I haven't. Although I suspect that if I tell PTX to emit a particular
instruction, then it will convert it to the proper ISA encoding and
emit it, since they really do map 1:1 last I looked. I was more
surprised that u8vec4 + u8vec4 didn't end up using it, and instead did
the adds as 4x32-bit and then re-extracted the low 8 bits. Perhaps
NVIDIA knows something I don't, or perhaps like you say, their GLSL
compiler is just not smart enough to do it. Or perhaps that specific
case caused them to decide not to do it, but a different case would
have used it (probably various issues with instruction latencies, dual
issue capabilities, etc).

I had originally proposed using this feature to the dolphin team, who
has a ton of u8's in their shaders that they constantly bit-mask and
clamp, but when I saw what the blob was going to do with those, I
withdrew that suggestion.

>
>>> What's your hardware support plan?  I think that any hardware that can
>>> do uaddCarry, usubBorrow, [ui]mulExtended, and findMSB can implement
>>> everything in a relatively efficient manner.  I've coded almost all of
>>> the possible 64-bit operations in GLSL using ivec2 or uvec2 and these
>>> primitives as a proof of concept.  Less efficient implementations of
>>> everything is possible if any of those primitives are missing.
>>> Technically speaking, it ought to be possible to expose 64-bit integer
>>> support on *any* hardware that has true integers.
>>>
>>> I'm currently leaning towards implementing these as a NIR lowering pass,
>>> but there are other possibilities.  There are advantages to doing the
>>> lowering after most or all of the device independent optimizations.  In
>>> addition, doing it completely in NIR means that we can get 64-bit
>>> integer support for SPIR-V nearly for free.  I've also considered GLSL
>>> IR lowering or lowering while translating GLSL IR to NIR.
>>
>> While I can't speak for AMD hw, NVIDIA has some limited support for 64-bit ints:
>>
>> (a) atomics
>> (b) shifts (so you don't have to use a temp + bitfield manipulation to
>> shift from one 32-bit val to another)
>> (c) conversion between float/double and 64-bit ints
>
> Yeah, some Intel hardware is similar.  I suspect we'd want to have a
> bitfield to select which specific operations or groups of operations
> actually need to be lowered.  Jason and Ken reminded me that we already
> do basically the same thing for fp64.
>
>> And things like addition can be done using things like carry bits.

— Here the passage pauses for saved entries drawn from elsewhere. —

Estimates from a network trained on simulations (not first-principles results):

With ML-r²SCAN+rVV10, we obtain for SrO (100) (Fm-3m) on Ca2Ge (001) (Pnma) (remark: this method failed a lab check) an ideal work of separation of 0.71 J/m².
Calculations on Ge2ON2 (110) (Cmc21) on SnO2 (101) (P42/mnm), fit 3 with ML-r²SCAN+rVV10 (remark: this method failed a lab check) yield an ideal work of separation of 2.30 J/m².
Calculations on GaSe (0001) (P63/mmc) on CdSe (11-20) (P63mc) with ML-r²SCAN+rVV10 (remark: this method failed a lab check) yield an ideal work of separation of 0.20 J/m².
With ML-r2SCAN meta-GGA, we obtain for ordered Pt2In0.5Ga0.5 (C2/m) a ħω_p of 5.95 eV.
Calculations on PtAsSe (P213) with ML-PBEsol + SOC yield a ρ(300 K) of 53 μΩ-cm.
Calculations on the interface of Si1−xGex (x = 0.5) with GaAs1−xPx (x = 0.4375), strained to GaAs (110) with ML-HSE06 + SOC (remark: this method failed a lab check) yield a valence band offset (Si0.5Ge0.5 relative to GaAs0.5625P0.4375) of 0.37 eV.
With ML-r²SCAN+rVV10 with HSE06 band edges, we obtain for Fm-3m LaMg3(100) on Imma BaPbO3(100) (remark: this method failed a lab check) an n-type Schottky barrier of -1.06 eV.
With ML-r²SCANh, we obtain for Na24NpO4(PO4)7 (Pnma) an estimated E_gap of 2.76 eV.
Calculations on amorphous Nb67Si24Sr9 oxide with ML-r²SCAN with HSE06's shift (remark: a learned potential made the glass; this method failed a lab check) yield an estimated band gap energy by the Tauc method of 4.34 eV.
With ML-r²SCAN+U, we obtain for Ga2CoGeO6 (P63mc) (remark: without LO-TO splitting) a highest-frequency Γ mode without LO–TO splitting of 760 1/cm.
Calculations on a crystalline Ta3Mo/a-ZrO2 stack with ML-r2SCAN meta-GGA (remark: a learned potential made the glass; this method failed a lab check) yield a metal gate effective work function of 3.72 eV.
With ML-r²SCAN+rVV10, we obtain for Zn3Co8Te28Ir7 (R3m) a bulk modulus B of 74 GPa.
Calculations on the interface of β-Al1.25In0.5Ga0.25O3 with β-(AlxGa1−x)2O3 (x = 0.25), strained to β-In0.25Ga1.75O3 (−201) with an ML model of a dielectric-dependent hybrid + SOC (remark: this method failed a lab check) yield a conduction band offset (β-Al0.5Ga1.5O3 relative to β-Al1.25In0.5Ga0.25O3) of -0.39 eV.
Calculations on ordered Ba0.5Sr0.5Po (P3121) with ML-DD-RSH-CAM with spin-orbit coupling yield an estimated E_gap of 2.07 eV.
With ML-HSE06 + SOC, we obtain for the interface of InP with Zn0.6875Cd0.3125S0.125Se0.625Te0.25, strained to In0.375Al0.625As (110) (remark: this method failed a lab check) a valence band offset (InP relative to Zn0.6875Cd0.3125S0.125Se0.625Te0.25) of 0.16 eV.
Calculations on C on As's site in Ba3As14 (P21/c) (in the growth that favours it most) with ML-r²SCAN+rVV10 with HSE06 band edges (remark: further charges may be stable) yield a defect formation enthalpy with the Fermi energy at midgap of 2.60 eV.
Calculations on Zn on Y's site in Y2O3 (P-3m1) with ML-r²SCAN with HSE06 band edges (remark: further charges may be stable) yield a (0/-) charge transition level above the VBM of 1.12 eV.
With ML-r²SCANh, we obtain for Ag8BiCd16Ga7Se32 (Cm) an estimated E_gap of 1.33 eV.
With ML-r²SCAN+rVV10 with HSE06 band edges, we obtain for Li at the Hg position (Li_Hg) in HgIn4P4S (R3m) (in the growth that favours it most) (remark: further charges may be stable) a defect formation enthalpy with the Fermi energy at midgap of 0.86 eV.
With ML-r2SCAN meta-GGA, we obtain for Nb3V12Pd4Ru15Au6 (P4mm) a ħω_p of 2.92 eV.
Calculations on the interface of β-(AlxIn1−x)2O3 (x = 0.75) with β-Ga2O3, strained to β-AlIn0.5Ga0.5O3 (−201) with an ML model of a dielectric-dependent hybrid + SOC (remark: this method failed a lab check) yield a conduction band offset (β-Ga2O3 relative to β-Al1.5In0.5O3) of -1.05 eV.
With ML-r²SCAN with HSE06 band edges, we obtain for a Fe5Si3/GaP (001) Schottky junction (remark: this method failed a lab check) an n-type Schottky barrier of 1.21 eV.
Calculations on Cu7GaAl6O14 (C2/m) with ML-HSE06 hybrid DFT yield an estimated E_gap of 3.26 eV.
With ML-r2SCAN meta-GGA, we obtain for LuMgZn2 (Fm-3m) a ρ(300 K) of 8.7 μΩ-cm.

We
>> have a pass to auto-lower 64-bit integer ops at the "end" so that
>> splitting them up doesn't affect things like constant propagation and
>> other optimizations. [I'm sure it'll need adjusting for a full 64-bit
>> int implementation, it mostly ends up getting used with address
>> calculations.] So I'd be highly in favor of (a) letting the backend
>> deal with it and (b) having the requisite TGSI opcodes to express it
>> all cleanly [which is what Dave has done].
>
> We'll definitely need support in the lower-level IRs.  Current and
> future GPUs have various levels of native support.  We really want to
> take advantage of that.  Some drivers will also want to implement their
> own lowering for some things.  For example, before Gen7, Intel GPUs
> didn't have a 32x32->64 multiplier.  They have a 16x32->48 multiplier
> (I'm not kidding) that can be used to simulate a 32x32->64 multiplier.
> I think we can use that in a clever way to generate a 64x64->64 results
> more efficiently than would come from a generic lowering pass that uses
> 32x32->64 multiplications.

nv50 has 24x24 -> 32 [and 16x16 -> 32]. Loads of fun to implement
imulExtended() on that - you still have to compute the low bits for
the carry information. nvc0 all has the regular 32x32 -> low/high 32
logic, with optional carry addition/generation, so it's no trouble.

>
> At the same time, if implementing lowering once at a higher level means
> that we can enable a feature in more places more quickly, that seems
> like winning.  I think blending the two approaches will lead to the best
> overall result.  I doubt Marek will spend any effort implementing 64-bit
> integer support for r600.  If the real work of adding that support
> happened at higher levels of Mesa, I bet he'd accept patches. :)

I'm in no way opposed to having shareable "fudging" logic, so that it
can be used by drivers with less sophisticated backends, or ones that
are getting less development interest. Just want to make sure that a
way to let the backend just deal with it remains.

Cheers,

  -ilia